Sign 1: no clear owner
If no one can say who will use the tool every week, the tool already has an adoption problem. A buyer is not the same thing as an owner.
Sign 2: the use case is still vague
If the team says the tool will help with efficiency but cannot point to the exact job it should improve, the decision is too abstract to survive real work.
Sign 3: the setup burden is being ignored
Some tools look cheap until cleanup, migration, prompt building, and staff training show up. If setup effort is not part of the conversation, the business is underestimating cost.
Sign 4: it duplicates something already in the stack
Many teams buy a new tool to solve a problem the current stack could solve with clearer usage. Duplication adds complexity before it adds value.
Sign 5: only one enthusiastic person wants it
A tool can still be worth buying if one person champions it. But if that champion disappears, the workflow should still make sense to the rest of the team.
Sign 6: the demo solved a prettier problem than the real one
Demos are built to show polished success cases. A real business needs the tool to handle messy inputs, interruptions, weak habits, and team inconsistency. That gap matters.

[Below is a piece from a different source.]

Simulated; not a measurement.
{"material": "amorphous P₀.₇Ta₀.₃O₂.₅ on GaN", "family": "amorphous insulators on GaN and silicon carbide", "design": {"channel": "GaN", "host": "P", "guest": "Ta", "share": 0.3, "nitrogen": 0}, "what": "one cell of amorphous P₀.₇Ta₀.₃O₂.₅", "formula": "Ta9O75P21", "method": "Quenched from the melt with the learned potential PET-MAD, which also gave the vibrations, and relaxed with its cell in r²SCAN (our DFT code). The gap with vibrations is from one snapshot, so its difference from the gap at rest is noisy. A gap is at Γ. It passes over one filled level for every 20 anions, and up to as many empty ones that are spread over fewer than ten atoms. The optical permittivity is from r²SCAN in VASP.", "check_against_measurements": {"summary": "Barriers for holes were compared with 18 photoemission values from three groups, mostly of simple oxides on GaN. A change of insulator within one group's values was 0.63 eV off, against 1.03 eV for predicting no change, but among the metal oxides alone it was hardly better than predicting no change. Barriers for electrons failed the same check (1.6 eV off, no better than no change), and oxynitrides, the interface's own dipole and the other properties are unchecked.", "properties": {"barrier for holes": {"bar": "missed, with an error in a change of 0.63 eV, where 0.5 was allowed and predicting no change gives 1.03", "least_change_taken_as_resolved": "0.65 eV"}}, "failed": {"barrier for electrons": "an error in a change of 1.63 eV, against a bar of 0.50 and 1.60 for predicting no change"}}, "known_limit": "Against 12 measured cases on GaN and SiC, ten of this method's conduction edges were within about 0.8 eV, as often high as low. MgO's was about 3 eV too low, and that of an oxide of Al and Ti 1.5 eV too high. So a change in the barrier for electrons between insulators was no better than predicting none.", "caveats": ["By our own rule, a cell is partly crystallised if its cations' strongest Bragg peak is over half a perfect crystal's. Glassy ones have 0.15 to 0.4 of it, and some lie between.", "The hybrid's gaps of these glasses can miss those of real films by about 2 eV either way. Silica's is 9.9 eV against a measured 8.9 (Afanas'ev and Stesmans, 2000), and MgO's barriers on GaN are 2.3 eV for holes and 0.1 for electrons, against a measured 1.2 and 2.8 (Supardan and colleagues, 2019)."], "quench_ps": 14.1, "partly_crystallised": false, "density_g_cm3": 3.317, "optical_permittivity_zz": 2.501, "gap_ev": {"r2scan": 3.873, "hse06": 4.827, "dielectric_dependent_pbe0": 7.046, "dielectric_dependent_pbe0_with_vibrations": 6.742}, "cations": {"P": {"anions_around": 4.0, "median_bond_angstrom": 1.545}, "Ta": {"anions_around": 6.222, "median_bond_angstrom": 2.018}}, "largest_force_left_ev_angstrom": 0.039, "structure_from_learned_potential": {"lattice_angstrom": [[12.159, 0.0, 0.0], [0.0, 12.159, 0.0], [0.0, 0.0, 12.159]], "sites_fractional": [["P", 0.142, 0.1075, 0.6893], ["O", 0.222, 0.8364, 0.1691], ["P", 0.3154, 0.923, 0.6851], ["O", 0.7036, 0.681, 0.3228], ["P", 0.6177, 0.9308, 0.5322], ["O", 0.8957, 0.028, 0.979], ["O", 0.7247, 0.0132, 0.843], ["Ta", 0.433, 0.8278, 0.4647], ["O", 0.9531, 0.5448, 0.2596], ["O", 0.9873, 0.0283, 0.1837], ["Ta", 0.7434, 0.5772, 0.995], ["O", 0.5545, 0.4444, 0.6672], ["O", 0.5303, 0.9536, 0.4358], ["O", 0.3622, 0.2026, 0.2182], ["O", 0.2529, 0.8101, 0.7029], ["O", 0.364, 0.5036, 0.9886], ["O", 0.7396, 0.5195, 0.7202], ["P", 0.257, 0.1869, 0.2811], ["O", 0.0063, 0.2272, 0.1033], ["O", 0.1418, 0.7397, 0.338], ["O", 0.9632, 0.4824, 0.5759], ["P", 0.9486, 0.3162, 0.0347], ["O", 0.2863, 0.384, 0.8359], ["P", 0.5848, 0.4682, 0.1949], ["P", 0.2062, 0.8423, 0.2865], ["O", 0.6095, 0.5374, 0.4443], ["Ta", 0.678, 0.3866, 0.4372], ["O", 0.0057, 0.2784, 0.5866], ["O", 0.3095, 0.8544, 0.3608], ["O", 0.7593, 0.8748, 0.9896], ["O", 0.8712, 0.6088, 0.0828], ["O", 0.0231, 0.359, 0.3978], ["O", 0.5235, 0.3442, 0.4912], ["O", 0.7192, 0.3512, 0.5946], ["P", 0.1019, 0.6722, 0.4405], ["O", 0.2132, 0.21, 0.7223], ["O", 0.1189, 0.4159, 0.6895], ["Ta", 0.2645, 0.3534, 0.6829], ["P", 0.6808, 0.4194, 0.6939], ["O", 0.0765, 0.5567, 0.0886], ["O", 0.7788, 0.0774, 0.2539], ["O", 0.1847, 0.2878, 0.2998], ["P", 0.2533, 0.7018, 0.6269], ["P", 0.7744, 0.0014, 0.9565], ["O", 0.8491, 0.2518, 0.9949], ["P", 0.5973, 0.3625, 0.9008], ["O", 0.6403, 0.3997, 0.2852], ["O", 0.6434, 0.7088, 0.0351], ["P", 0.4672, 0.3766, 0.5981], ["O", 0.4789, 0.3781, 0.8597], ["O", 0.2367, 0.6021, 0.6894], ["O", 0.5928, 0.8421, 0.8738], ["O", 0.502, 0.3998, 0.139], ["O", 0.1196, 0.9384, 0.3221], ["Ta", 0.1199, 0.2364, 0.454], ["O", 0.733, 0.9266, 0.5022], ["O", 0.4737, 0.0859, 0.0504], ["O", 0.6671, 0.3317, 0.7952], ["O", 0.9203, 0.414, 0.1129], ["O", 0.7908, 0.2546, 0.1892], ["Ta", 0.5669, 0.9888, 0.7822], ["O", 0.0372, 0.1217, 0.3585], ["O", 0.3685, 0.4549, 0.5957], ["O", 0.597, 0.1859, 0.2199], ["Ta", 0.4802, 0.2168, 0.1013], ["P", 0.9565, 0.4618, 0.8569], ["O", 0.2606, 0.138, 0.3963], ["O", 0.7226, 0.0728, 0.0472], ["O", 0.5549, 0.8246, 0.5762], ["O", 0.0447, 0.0884, 0.7558], ["O", 0.1824, 0.0996, 0.2093], ["P", 0.3669, 0.3973, 0.9351], ["O", 0.9306, 0.382, 0.7532], ["P", 0.6004, 0.6306, 0.3561], ["P", 0.6801, 0.7835, 0.9396], ["O", 0.2333, 0.0113, 0.7199], ["P", 0.9679, 0.5388, 0.1338], ["O", 0.5056, 0.7119, 0.3886], ["P", 0.0042, 0.3874, 0.6458], ["O", 0.7541, 0.698, 0.8801], ["O", 0.1525, 0.7318, 0.5435], ["O", 0.5219, 0.1131, 0.8284], ["Ta", 0.9651, 0.497, 0.4112], ["O", 0.5339, 0.5699, 0.2556], ["O", 0.4185, 0.2787, 0.6606], ["Ta", 0.8678, 0.1252, 0.1163], ["O", 0.6346, 0.4792, 0.9305], ["O", 0.6823, 0.5121, 0.1274], ["O", 0.8438, 0.478, 0.9125], ["O", 0.8144, 0.4548, 0.4181], ["O", 0.1346, 0.5528, 0.4261], ["O", 0.3686, 0.2893, 0.0027], ["O", 0.5937, 0.0165, 0.6294], ["P", 0.7137, 0.187, 0.2659], ["O", 0.6029, 0.2766, 0.9887], ["O", 0.7137, 0.2343, 0.3846], ["P", 0.0779, 0.048, 0.2674], ["O", 0.2211, 0.3152, 0.5306], ["O", 0.3551, 0.714, 0.5526], ["O", 0.9775, 0.6685, 0.4465], ["O", 0.1324, 0.1097, 0.5631], ["O", 0.023, 0.5573, 0.8341], ["O", 0.415, 0.9239, 0.7599], ["O", 0.3466, 0.9321, 0.5652], ["O", 0.0143, 0.3685, 0.9371]]}, "structure_after_r2scan": {"lattice_angstrom": [[12.213, 0.174, 0.053], [0.174, 11.621, 0.337], [0.053, 0.337, 12.283]], "sites_fractional": [["P", 0.1452, 0.1084, 0.6956], ["O", 0.242, 0.8322, 0.1745], ["P", 0.3158, 0.9103, 0.6901], ["O", 0.7087, 0.6833, 0.3101], ["P", 0.6184, 0.9306, 0.5444], ["O", 0.8866, 0.0198, 0.9845], ["O", 0.7133, 0.018, 0.853], ["Ta", 0.4395, 0.8337, 0.4678], ["O", 0.9635, 0.5556, 0.2519], ["O", 0.9926, 0.024, 0.1867], ["Ta", 0.7417, 0.5777, 0.9984], ["O", 0.5476, 0.4543, 0.6514], ["O", 0.5335, 0.9649, 0.4472], ["O", 0.3628, 0.1994, 0.2199], ["O", 0.2626, 0.7855, 0.707], ["O", 0.3299, 0.5065, 0.9792], ["O", 0.7239, 0.5378, 0.7136], ["P", 0.2577, 0.1844, 0.2827], ["O", 0.0149, 0.222, 0.0961], ["O", 0.1831, 0.7215, 0.3508], ["O", 0.9474, 0.4849, 0.5672], ["P", 0.9586, 0.3225, 0.0311], ["O", 0.2817, 0.3773, 0.8277], ["P", 0.5818, 0.4666, 0.1949], ["P", 0.2238, 0.8379, 0.2902], ["O", 0.6138, 0.5347, 0.4371], ["Ta", 0.6837, 0.376, 0.4352], ["O", 0.0021, 0.2737, 0.5882], ["O", 0.3217, 0.868, 0.362], ["O", 0.7346, 0.8831, 0.0159], ["O", 0.8667, 0.6172, 0.0807], ["O", 0.0197, 0.3562, 0.3956], ["O", 0.535, 0.3249, 0.4964], ["O", 0.722, 0.3617, 0.5954], ["P", 0.1157, 0.6604, 0.4451], ["O", 0.219, 0.2113, 0.7159], ["O", 0.1104, 0.4201, 0.6783], ["Ta", 0.2634, 0.3695, 0.6722], ["P", 0.6722, 0.4327, 0.6869], ["O", 0.0753, 0.5822, 0.0746], ["O", 0.7855, 0.0661, 0.2484], ["O", 0.1848, 0.2903, 0.2985], ["P", 0.2665, 0.682, 0.6273], ["P", 0.7626, 0.009, 0.9659], ["O", 0.855, 0.2642, 0.9973], ["P", 0.5887, 0.3728, 0.8971], ["O", 0.6255, 0.3888, 0.2899], ["O", 0.6318, 0.7021, 0.0529], ["P", 0.4688, 0.374, 0.5886], ["O", 0.4714, 0.4023, 0.8586], ["O", 0.2611, 0.5697, 0.6879], ["O", 0.5692, 0.8539, 0.9027], ["O", 0.497, 0.4078, 0.1357], ["O", 0.1223, 0.9225, 0.3227], ["Ta", 0.1226, 0.2313, 0.4564], ["O", 0.7335, 0.9255, 0.5148], ["O", 0.4791, 0.0752, 0.0612], ["O", 0.6559, 0.3405, 0.7915], ["O", 0.9374, 0.4194, 0.1114], ["O", 0.7926, 0.2569, 0.1886], ["Ta", 0.5563, 0.992, 0.7911], ["O", 0.0388, 0.1148, 0.3608], ["O", 0.37, 0.4521, 0.5597], ["O", 0.6013, 0.1811, 0.2197], ["Ta", 0.4808, 0.2133, 0.1018], ["P", 0.9537, 0.4715, 0.8457], ["O", 0.2618, 0.1295, 0.3985], ["O", 0.7202, 0.0945, 0.0468], ["O", 0.5564, 0.8168, 0.5824], ["O", 0.049, 0.096, 0.7651], ["O", 0.1854, 0.0963, 0.2138], ["P", 0.3538, 0.3996, 0.9276], ["O", 0.9262, 0.385, 0.7512], ["P", 0.6054, 0.6347, 0.347], ["P", 0.6615, 0.7917, 0.9631], ["O", 0.2285, 0.9954, 0.7279], ["P", 0.9728, 0.5527, 0.127], ["O", 0.5145, 0.7219, 0.3835], ["P", 0.9969, 0.3872, 0.6411], ["O", 0.7386, 0.7161, 0.8934], ["O", 0.1587, 0.71, 0.5543], ["O", 0.5004, 0.1191, 0.829], ["Ta", 0.9624, 0.5006, 0.4044], ["O", 0.5378, 0.5785, 0.2492], ["O", 0.4176, 0.2841, 0.6668], ["Ta", 0.8716, 0.1247, 0.114], ["O", 0.6333, 0.4871, 0.9295], ["O", 0.6863, 0.4976, 0.1289], ["O", 0.8447, 0.4884, 0.9078], ["O", 0.8156, 0.4475, 0.4008], ["O", 0.1355, 0.5327, 0.4386], ["O", 0.3696, 0.2863, 0.9991], ["O", 0.5906, 0.0152, 0.6389], ["P", 0.7174, 0.1802, 0.2636], ["O", 0.5937, 0.277, 0.9836], ["O", 0.7202, 0.2188, 0.3827], ["P", 0.08, 0.0427, 0.2706], ["O", 0.2171, 0.3163, 0.5283], ["O", 0.3632, 0.7029, 0.5498], ["O", 0.9934, 0.6792, 0.4341], ["O", 0.1353, 0.1019, 0.5702], ["O", 0.0148, 0.5717, 0.8118], ["O", 0.4153, 0.9108, 0.7621], ["O", 0.3439, 0.9279, 0.5704], ["O", 0.0197, 0.3778, 0.9299]]}, "run_times": ["r²SCAN and HSE06 on the channel's crystal in our DFT code (4 atoms): 11 s on 16 vCPUs (Intel Xeon).", "melt, quench and vibrations of the glass with PET-MAD, 6 runs (105 atoms): 1,469 to 3,062 s each on 4 vCPUs (AMD EPYC, Intel Xeon).", "r²SCAN relaxation of the glass in our DFT code, 6 runs (105 atoms): 200 to 850 s each on 16 vCPUs (AMD EPYC, Intel Xeon).", "levels of the glass in our DFT code, once with HSE06 and twice with dielectric-dependent PBE0, 6 runs (105 atoms): 244 to 574 s each on 16 vCPUs (AMD EPYC, Intel Xeon).", "melt and quench of the insulator on the channel with PET-MAD, 10 runs (282 atoms): 712 to 2,205 s each on 16 vCPUs (AMD EPYC, Intel Xeon).", "r²SCAN relaxation of the stack in our DFT code, 10 runs (372 atoms): 565 to 1,370 s each on 16 vCPUs (AMD EPYC, Intel Xeon)."]}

Sign 7: you still need to ask what happens next
If the team cannot explain what the first month of use looks like, the decision is not ready. Tools that fit well usually come with an obvious first workflow and owner.
Use a stop-light check before you buy
Green means there is a clear owner, clear job, and realistic rollout. Yellow means one of those is weak. Red means the business is buying hope, not fit.
That simple stop-light logic is often enough to kill a weak decision before the money goes out.